All four teams of competitors argued in front of a panel composed of three federal judges: Judge Carol Bagley Amon ’71 of the U.S. District Court for the Eastern District of New York; Chief Judge Michael F. Urbanski ’81 of the U.S. District Court for the Western District of Virginia; and Judge Paula Xinis of the U.S. District Court for the District of Maryland, a 1991 graduate of the University of Virginia. By all accounts, the judges maintained a "hot bench," peppering the litigants with heated questions throughout the argument.
This year’s semifinal problem centered around a fictional man, Matthew Christman, fired from his job with Mennaker County. Christman alleges he was fired because he identifies as a gay man, which he claims falls under Title VII’s prohibition on discrimination on the basis of sex. He further claims that the overtly Christian prayers with which the Mennaker County Board of Commissioners typically begins its meetings violate the Establishment Clause of the First Amendment to the Constitution.

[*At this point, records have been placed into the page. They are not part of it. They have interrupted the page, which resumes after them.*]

Properties predicted by machine learning for real and hypothetical materials (not simulated directly):

Calculations on Zn on Ga's site in GaAlN2 (space group Pmc21) (in the growth that favours it most) with ML-r2SCAN with HSE06 band edges (remark: further charges may be stable) yield a formation energy for E_F in the middle of the band gap of 1.2 eV.
Calculations on monoclinic Al2Ga2MoO10Ru (space group P21/m) with ML-HSE06 yield a high-frequency dielectric constant ε_∞ of 4.7.
Calculations on tetragonal Mg14NiO16V (space group P4/mmm) with ML-r2SCAN+U (remark: without LO-TO splitting) yield a top zone-centre optical mode of 626 cm-1.
Calculations on amorphous Al56Ta44 oxynitride with 29% N with an ML model of a learned potential yield a ρ of 5.7 g/cm^3.
Calculations on amorphous Hf65Zr25Ti8Al2 oxide with ML-r2SCAN+rVV10 (remark: a learned potential made the glass) yield a ρ of 8.0 g/cm^3.
With ML-r²SCAN, we obtain for tetragonal Al5NbTi2 (space group I4/mmm) an unscreened plasma frequency of 3.7 eV.
Calculations on AuZn deposited on Si(100), with In segregated at the interface with ML-r²SCAN yield an areal energy density of the interface of 0.8 J m-2.
Calculations on the Co3Al/amorphous Al2O3 interface, interfacial oxygen 4.5 nm⁻² with ML-r²SCAN (remark: a learned potential made the glass; this method failed a lab check) yield a metal gate effective work function of 4.7 eV.
With ML-r²SCAN, we obtain for amorphous Ni45Ta50Cu5 (remark: a learned potential made the glass; the modulus is about 15% above a fully relaxed glass's) a modulus of elasticity of 142 GPa.
With ML-r²SCAN, we obtain for the (10-11) hexagonal B2CaCo3 surface (space group P6/mmm) a work function of 3.6 eV.
With ML-HSE06, we obtain for orthorhombic Cr2O6Pt (space group Pnnm) an estimated band gap of 0.7 eV.
Calculations on monoclinic CuSr (space group C2/m) with ML-r2SCAN+rVV10 yield a shear modulus of 13 GPa.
Values estimated by a neural network (not calculations):

LiBiP2S6 (P-1), (101) surface plane, from the bulk band edges by ML-r²SCAN+rVV10 => E_vac − E_VBM 6.22 eV
SrHgAs2O7 (P-1), (100) surface, from the bulk band edges by ML-r²SCAN => E_vac − E_VBM 7.02 eV
MgZnMo4W2Se12 (C2/c), (001) surface plane, from the bulk band edges by ML-r²SCAN+rVV10 => E_vac − E_VBM 4.68 eV
LiCdP (Pnma), (101) surface plane, from the bulk band edges by ML-HSE06 => E_vac − E_VBM 3.83 eV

Estimates, from a fitted model

For each compound: ML-estimated refractive index; ML-estimated incompressibility [GPa]; ML-estimated band-gap energy [electronvolts]
NaHgP<sub>3</sub>O<sub>9</sub>, 1.63 49.9 4.35
Mn0.83Co0.17Sb2O4, 2.11 47.9 2.49
Sb2ZrO7, 2.01 158 3.77
Te(BrO)<sub>2</sub>, 2.14 18.0 2.18
Y0.8CrGa0.2O3, 2.17 202 3.13
CsNbHF<sub>7</sub>, 1.44 12.2 6.51
LiHfGaO<sub>4</sub> (lithium hafnium gallium oxide), 1.91 140 5.40
Ca<sub>3</sub>Fe<sub>2</sub>H<sub>12</sub>O<sub>12</sub>, 1.76 63 2.99
Cd<sub>0.89</sub>Ba<sub>0.11</sub>S (cadmium barium sulfide), 2.33 56 2.45
Cu<sub>0.8</sub>Co<sub>0.2</sub>CrO<sub>2</sub> (copper cobalt chromium oxide), 2.51 156 2.85
Ag6Se2ClO8F, 1.91 56 2.51
Cl<sub>2</sub>O, 1.91 8.8 2.77
Rb<sub>2</sub>FeBr<sub>4</sub> (rubidium iron bromide) (space group Pnma), 1.70 15.7 2.82
CdH2MoO4, 2.06 75 2.62
Tb<sub>2</sub>ZrSeO<sub>4</sub>, 2.32 131 2.65
TaTe<sub>4</sub>Tm, 3.50 35.1 0.29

compound & space group & case & theory & remark & result \\
\hline
Ir$_{4}$Y$_{3}$Ge$_{6}$ & P2$_{1}$/m & (100) surface plane & ML-r²SCAN & - & surface energy 1.3 J/m² \\
a-CaO-Al$_{2}$O$_{3}$ (molar ratio 86.4:13.6) & - & - & ML-r²SCAN & a learned potential made the glass & static dielectric constant 12 \\
Cd$_{5}$Te$_{3}$Se$_{2}$ & I-4m2 & V$_{\mathrm{Se}}$ center & ML-DD-RSH-CAM & further charges may be stable & transition level above valence band (+1/0) 1.1 eV \\
CoAl(110) bonded to anatase-structured TiO$_{2}$(101) & - & - & ML-r2SCAN+rVV10 & this method failed a lab check & work of separation 1.1 J/m² \\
{"formula": "Ca2MgMoO6", "sg": "#14", "xc": "ML-r2SCAN+U", "hole effective mass m_p* [m0]": 5.8}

According to ML-r2SCAN+rVV10, HgAl2Te3S (P1) has an effective mass of holes of 0.7 m_0.
At the ML-r2SCAN+U level, MnCoTePtO<sub>4</sub> (P1) (temperature: 300 K) shows a κ<sub>L</sub> (isotopically pure) of 4 W/(m K).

Neural-network predictions for real and hypothetical materials (not simulated directly).

## CoSn in P63/mmc, Co–Sn antisite pair, charge: 0
ML-DFT-r2SCAN results
energy cost of swapping two nearby atoms: 2.92 eV

## Ca3SiSe in Imma, Ca and Si on each other's sites, charge: 0
ML-DFT-r2SCAN results
energy cost of swapping two nearby atoms: 5.71 eV

## Ga2Sb3 in Pnma, Sb–Ga antisite pair, charge: 0
ML-DFT-r2SCAN results
energy cost of swapping two nearby atoms: 1.09 eV

## ScSn3Ge2IrPd4 in Pmm2, Ir–Sn antisite pair, charge: 0
ML-DFT-r2SCAN results
energy cost of swapping two nearby atoms: 2.03 eV

## CoMo3PdPb in Cmme, Mo–Pd antisite pair, charge: 0
ML-DFT-r2SCAN results
energy cost of swapping two nearby atoms: 0.93 eV

## PbSnTe2 in P4/mmm, Pb–Sn antisite pair, charge: 0
ML-r2SCAN+rVV10 results
energy cost of swapping two nearby atoms: -0.04 eV

## MgLaGaO4 in Cmcm, Ga–Mg antisite pair, charge: 0
ML-DFT-r2SCAN results
energy cost of swapping two nearby atoms: 0.68 eV

## Cs3Sc(AsO4)2 in P-3m1, Sc–Cs antisite pair, charge: 0
ML-DFT-r2SCAN results
energy cost of swapping two nearby atoms: 4.55 eV

## ScAuTe in F-43m, Au–Te antisite pair, charge: 0
ML-r2SCAN+rVV10 results
energy cost of swapping two nearby atoms: 1.95 eV

## Co2Al5 in P63/mmc, Al–Co antisite pair, charge: 0
ML-DFT-r2SCAN results
energy cost of swapping two nearby atoms: 1.91 eV

## Ru3P4 in C2/m, P–Ru antisite pair, charge: 0
ML-DFT-r2SCAN results
energy cost of swapping two nearby atoms: 3.57 eV

## Mn3Pd4Ga4 in Immm, Ga–Pd antisite pair, charge: 0
ML-DFT-r2SCAN results
energy cost of swapping two nearby atoms: 0.55 eV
Predictions of a model fitted to DFT for materials that may not exist

At the ML-r²SCAN level, the (112) surface of Pt2MnSi (Pmmm) shows a surface energy γ of 1.27 J m⁻².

Neural-network predictions for materials that may not exist (not simulated directly):

Q: What does ML-r²SCAN+rVV10 give for the (120) surface of Zn5SeS4 (I-4)?
A: The ionization potential is 6.24 eV.

Q: What does ML-r²SCAN give for the (001) face of Si₅P₄O₁₆ (Pmmm)?
A: The ionization potential is 6.72 eV.

Task: estimate the ML-r²SCAN result for the (101̄0) face of MoAlBaKO₆ (P6₃mc).
Answer: ionization potential 4.75 eV

Q: What does ML-r²SCAN+U give for the (101̄4) face of MnSrO₂ (R3̄m)?
A: The ionization potential is 3.03 eV.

| Compound | Space group | System | Theory | 100 × τ_4ph⁻¹/τ_total⁻¹ for heat-carrying modes |
|---|---|---|---|---|
| Ag2TiInS4 | I-4 | at 300 K | ML-r2SCAN meta-GGA | 26.0 |
| orthorhombic Pr2GeO4Te | Pbcm | at 300 K | ML-r2SCAN meta-GGA | 5.8 |
| orthorhombic Zn2SnTe3 | Cmc2_1 | at 300 K | ML-r2SCAN+rVV10 | 14.1 |
| ClF5 | Cmc21 | at 300 K | ML-r2SCAN meta-GGA | 28.0 |
| monoclinic SrAuO2 | C2/m | at 300 K | ML-r2SCAN meta-GGA | 7.8 |
| tetragonal MgSiN2 | I-42d | at 300 K | ML-r2SCAN meta-GGA | 2.05 |
| tetragonal LaScO2Te | I4mm | at 300 K | ML-r2SCAN meta-GGA | 10.7 |
| hexagonal AgAlS2 | P6_3/mmc | at 300 K | ML-r2SCAN meta-GGA | 18.9 |
| Li3Al3Hg9PbS16 | P-1 | at 300 K | ML-r2SCAN meta-GGA | 26.7 |
| ZnFeS2 | P-4m2 | at 300 K | ML-r2SCAN+rVV10 | 20.9 |
| K2SrP4O12 | I-4 | at 300 K | ML-r2SCAN meta-GGA | 16.7 |
| monoclinic Ba2ScTaO6 | P2_1/c | at 300 K | ML-r2SCAN meta-GGA | 10.7 |
| tetragonal NdPO4 | I4_1/a | at 300 K | ML-r2SCAN meta-GGA | 4.21 |
| trigonal Ca3Ag2Zn2P4 | P-3m1 | at 300 K | ML-r2SCAN meta-GGA | 10.4 |
| monoclinic Cu3Bi2As9Se4 | Cc | at 300 K | ML-r2SCAN+rVV10 | 13.3 |
| rhombohedral Rb2LiAg3F12 | R-3 | at 300 K | ML-r2SCAN meta-GGA | 20.5 |
| tetragonal Ni(VO)2(PO4)2·4H2O | I4/m | at 300 K | ML-r2SCAN+U | 21.8 |
| monoclinic Al8Cr3WN16 | Pc | at 300 K | ML-r2SCAN meta-GGA | 1.97 |
| orthorhombic CsHoCdSe3 | Cmcm | at 300 K | ML-r2SCAN+rVV10 | 14.4 |
| LiAlSb4S8 | F-43m | at 300 K | ML-r2SCAN meta-GGA | 11.3 |
| triclinic NaLuNi3P2W7O27 | P1 | at 300 K | ML-r2SCAN meta-GGA | 9.1 |
| trigonal VLiF6 | P312 | at 300 K | ML-r2SCAN meta-GGA | 24.0 |
| rhombohedral CdNiGePt2O8 | R-3m | at 300 K | ML-r2SCAN+U | 4.54 |
| orthorhombic SnZnS2 | Pmn2_1 | at 300 K | ML-r2SCAN meta-GGA | 13.2 |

* RaFePuO6 (P-31c): ML-r2SCAN+U conduction-band effective mass 15.7 m0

crystal & symmetry & theory & solar absorptance αs (opaque) [%] \\
\hline
tetragonal Mg5MoGe4 & P4/mmm & ML-DFT (r2SCAN) & 32.5 \\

2L Jenny Lamberth witnessed the arguments between both sets of teams. "I was really impressed with all the arguments," Lamberth said. "The judges were tough, but the litigants were well prepared and did a really good job holding their own,"
Burchard and Harmon will face off against Collins and Macomber this fall in front of another panel of distinguished jurists. The finalists will argue a new problem, to be written by members of the Lile Moot Court Board. Rumor has it the Law School is seeking a Justice of the United States Supreme Court to preside over the final round, which would help to explain this year's competition's accelerated timeframe. The Virginia Law Weekly wishes the remaining participants the best of luck in earning a place of fame on the Slaughter plaque wall.
 And not the fun sort, like the one located Page 5 of this paper.
 As my great aunt always used to say, "It's not vanity if your name's gonna be next to Ted Kennedy's."